Updated July 13, 2026 6 min read

Someone who buys crypto in small batches over months or years ends up holding units purchased at different prices, and when it’s time to sell, the accounting method chosen to identify which units were sold can meaningfully change the reported gain.

The short answer

FIFO stands for first-in, first-out, and it’s an accounting method that assumes the earliest units acquired are the first ones sold. When prices have generally risen over time, FIFO tends to match a sale against the oldest, typically cheapest, cost basis available, which can produce a larger taxable gain than a method that instead matched the sale against a more recently acquired, higher-cost unit.

A simple hypothetical

Imagine someone bought crypto three separate times: an early purchase at a lower price, a middle purchase at a moderate price, and a recent purchase at a higher price.
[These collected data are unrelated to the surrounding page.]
Crystal; Symmetry; Theory; Remark; Result
ordered CuGaTe0.5S1.5; C2; ML-DFT (r2SCAN); -; effective mass of electrons 0.153 m_0
non-crystalline Se66Sb13Sn12Si9; -; ML-r2SCAN+D3; a learned potential made the glass; estimated E_g excluding tail states 1.45 eV
cubic Co3O4(110)/tetragonal BaMoO4(001); -; ML-r2SCAN+rVV10; this method failed a lab check; work of separation W_sep 1.14 J/m2
film of amorphous Sc2O3 on GaP; -; ML-r2SCAN with hybrid band edges; "a learned potential made the glass; this method failed a lab check"; conduction band discontinuity ΔE_c (positive if higher in Sc2O3) 1.32 eV
cubic SiC2N4(110)/cubic CaS(100); -; ML-r2SCAN+rVV10; this method failed a lab check; work of separation W_sep 0.29 J/m2
Cr(110) deposited on lithium niobate-structured LiTaO3(11−20); -; ML-r2SCAN+rVV10 with HSE06 band edges; -; n-SBH 0.98 eV
Zn(0001) deposited on rock salt-structured SrO(001); -; ML-r2SCAN+rVV10 with HSE06 band edges; -; n-SBH 2.18 eV
HoCd2; P6/mmm; ML-DFT (r2SCAN); -; plasma energy 5.53 eV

If they later sell a portion equal to roughly the size of that first purchase, FIFO assumes those oldest, cheapest units are the ones being sold. The gain is calculated as the sale price minus that oldest cost basis — and because the oldest units were the cheapest, the resulting gain is often the largest possible outcome among the batches available, compared to matching the sale against one of the pricier, more recent purchases instead.

Why FIFO tends to produce a larger gain in a rising market

Cost basis is simply what was originally paid for a given unit, adjusted for certain fees. In a period where prices have generally climbed, the earliest purchases usually carry the lowest cost basis. Because FIFO always draws from the oldest available lot first, it systematically pairs sales with the cheapest available basis during a sustained uptrend, which mechanically produces a bigger spread between sale price and cost basis — and therefore a larger reported gain — than pulling from a more recently acquired, higher-cost lot would.

How FIFO compares to other approaches

Not every method is available in every situation, and the rules governing which method can be used, and whether it can be changed later, are among the areas where switching from FIFO to specific identification mid-year raises its own set of questions.

Why this matters beyond the math

The accounting method chosen doesn’t change how much crypto was actually sold or for how much — it changes which specific cost basis gets matched against that sale, which in turn changes the size of the reported gain or loss. That makes the underlying challenge of tracking cost basis across every purchase, on every platform, foundational to using any method accurately, FIFO included. Without a complete transaction history, it’s not possible to apply FIFO, or any other method, with confidence.

What to weigh

FIFO is often the default method used when no other identification method has been properly documented, which makes it worth understanding even for someone who doesn’t plan to use it deliberately. Because it draws from the oldest, often cheapest, purchases first, it can produce a larger taxable gain during a sustained price increase compared to alternatives. The rules around which methods are permitted, and how they must be documented, are set externally and can change, so this is an area where careful records and, where the stakes are meaningful, professional guidance tend to matter more than memorizing any single method’s mechanics.